▶ **TRY IT**: Using the extract on wine and cheese pairings, decide whether each of these statements agrees with it, answering yes or no and quoting the deciding words: (a) Boschetto al Tartufo is made only with sheep's milk; (b) Grana Padano and Parmigiano Reggiano are aged for up to two years; (c) a Napa Valley Cabernet would be a risky choice with an aged sharp cheddar.

Boschetto al Tartufo + Mezzacorona Pinot Noir

While it isn’t always possible, a good rule of thumb when pairing wine with cheeses is to stick to the same relative area of production, country or region. Boschetto al Tartufo is without a doubt one of the most decadent and delicious cheeses in production, and we don’t mind stating this opinion as fact. Boschetto is a fresh, semi-soft cheese made with both sheep and cow’s milk and laced with rare white truffles. The flavor is so rich and divine that you don’t want to pair it with anything that might compete with it’s place on the palette, stick to an Italian Pinot Noir or dry Chardonnay for this cheese. You need something astringent enough to cut through the fat and cleanse the palette between bites but subtle enough to share the stage.


Grana Padano (or Parmigiano Reggiano) + Ruffino Chianti

Going back to the same principle we covered with Boschetto al Tartufo, choose your wine according to the same region of a cheese’s production if at all possible. We’ve grouped Grana Padano and Parmigiano Reggiano together for this one because the two have very subtle differences and share a multitude of similarities, and one is usually easier to find than the other depending on the season. Both of these Italian cheese are made with cow’s milk and aged for up to two years, they’re fragrant, hard, salty and flaky with a delicious bite of bright rich flavor at the end. They’ll pair the best with an Italian Chianti, a varietal that isn’t all that exciting by itself but really lends a helping hand when paired with cheeses and olive oil.

Widmer’s 6 Year Aged Cheddar + Chateau St. Jean Merlot

Mostly when we look at wine and cheese pairings, we expect the wine to play second string to the cheese, to support the cheese’s flavors while not making too big of a fuss on it’s own. However, when it comes to an aged sharp cheddar cheese, obviously with a pretty commanding flavor profile of it’s own, a big California red really shines through. A Napa Valley Cabernet would be a safe choice, but a Merlot really nails the pairing. Reach for a Merlot that sits a little sweeter on the palate, with notes of tobacco or milk chocolate, as they will reveal some of the underlying sweetness of a sharp cheddar.

▶ **ENTRIES PROVIDED**:
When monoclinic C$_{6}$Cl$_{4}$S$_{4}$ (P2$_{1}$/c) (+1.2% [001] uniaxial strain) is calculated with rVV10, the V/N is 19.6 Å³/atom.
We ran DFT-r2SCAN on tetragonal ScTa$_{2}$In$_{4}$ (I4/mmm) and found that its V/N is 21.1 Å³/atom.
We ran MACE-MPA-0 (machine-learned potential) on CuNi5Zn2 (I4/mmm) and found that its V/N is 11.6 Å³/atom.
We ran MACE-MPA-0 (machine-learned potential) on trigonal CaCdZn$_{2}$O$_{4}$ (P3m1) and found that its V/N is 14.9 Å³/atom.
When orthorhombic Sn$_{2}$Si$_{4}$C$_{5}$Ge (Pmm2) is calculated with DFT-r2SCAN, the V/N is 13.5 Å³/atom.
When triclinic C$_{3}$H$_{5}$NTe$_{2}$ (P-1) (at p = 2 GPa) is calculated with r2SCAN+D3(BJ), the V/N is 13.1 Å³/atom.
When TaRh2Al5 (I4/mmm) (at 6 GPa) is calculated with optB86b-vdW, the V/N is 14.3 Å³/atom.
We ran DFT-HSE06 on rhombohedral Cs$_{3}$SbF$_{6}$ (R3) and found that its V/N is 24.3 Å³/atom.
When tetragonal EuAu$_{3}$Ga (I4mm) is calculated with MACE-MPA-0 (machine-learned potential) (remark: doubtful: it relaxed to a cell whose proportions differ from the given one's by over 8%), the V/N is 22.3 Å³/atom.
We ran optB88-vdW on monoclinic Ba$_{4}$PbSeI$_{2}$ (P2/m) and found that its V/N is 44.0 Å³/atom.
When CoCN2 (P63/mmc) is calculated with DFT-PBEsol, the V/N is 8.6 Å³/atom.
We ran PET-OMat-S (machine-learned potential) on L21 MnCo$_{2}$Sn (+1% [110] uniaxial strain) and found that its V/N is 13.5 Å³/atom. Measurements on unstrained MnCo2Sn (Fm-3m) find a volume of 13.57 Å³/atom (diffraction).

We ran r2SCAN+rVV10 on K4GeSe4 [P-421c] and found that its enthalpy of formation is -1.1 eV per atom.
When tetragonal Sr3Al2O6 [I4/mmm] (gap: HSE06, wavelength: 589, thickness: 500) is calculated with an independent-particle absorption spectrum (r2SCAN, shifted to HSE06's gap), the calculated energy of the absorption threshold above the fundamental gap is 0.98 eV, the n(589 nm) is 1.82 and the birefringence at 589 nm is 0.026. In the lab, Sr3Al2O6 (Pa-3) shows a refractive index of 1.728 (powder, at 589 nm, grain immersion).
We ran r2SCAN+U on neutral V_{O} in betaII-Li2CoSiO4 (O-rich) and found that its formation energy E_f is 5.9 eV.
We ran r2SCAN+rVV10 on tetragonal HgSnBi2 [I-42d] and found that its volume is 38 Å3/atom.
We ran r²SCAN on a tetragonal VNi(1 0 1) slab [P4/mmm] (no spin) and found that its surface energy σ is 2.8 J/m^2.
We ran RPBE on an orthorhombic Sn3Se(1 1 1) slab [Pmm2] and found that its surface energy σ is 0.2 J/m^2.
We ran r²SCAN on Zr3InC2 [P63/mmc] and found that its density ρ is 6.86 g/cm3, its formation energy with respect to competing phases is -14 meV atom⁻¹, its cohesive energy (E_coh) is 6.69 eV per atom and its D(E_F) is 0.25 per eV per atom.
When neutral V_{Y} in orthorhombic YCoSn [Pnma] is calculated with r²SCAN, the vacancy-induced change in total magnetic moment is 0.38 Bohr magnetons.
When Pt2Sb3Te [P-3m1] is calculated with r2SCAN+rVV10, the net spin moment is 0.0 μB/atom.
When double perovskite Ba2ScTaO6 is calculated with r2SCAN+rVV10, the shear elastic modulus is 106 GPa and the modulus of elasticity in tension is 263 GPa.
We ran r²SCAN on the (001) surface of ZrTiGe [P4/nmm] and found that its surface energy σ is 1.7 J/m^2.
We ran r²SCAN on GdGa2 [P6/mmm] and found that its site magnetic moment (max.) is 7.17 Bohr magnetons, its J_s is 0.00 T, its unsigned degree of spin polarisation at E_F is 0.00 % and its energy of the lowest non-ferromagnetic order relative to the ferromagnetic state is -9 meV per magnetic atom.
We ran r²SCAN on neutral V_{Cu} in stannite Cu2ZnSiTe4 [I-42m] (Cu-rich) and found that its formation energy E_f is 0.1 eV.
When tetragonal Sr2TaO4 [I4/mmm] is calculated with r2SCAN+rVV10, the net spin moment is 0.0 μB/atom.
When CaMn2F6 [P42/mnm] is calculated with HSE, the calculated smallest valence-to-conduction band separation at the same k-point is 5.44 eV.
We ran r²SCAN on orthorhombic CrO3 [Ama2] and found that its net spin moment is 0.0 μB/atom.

▶ **EXERCISE ANSWER**:
(a) No: "made with both sheep and cow’s milk".
(b) Yes: "aged for up to two years".
(c) No: "A Napa Valley Cabernet would be a safe choice".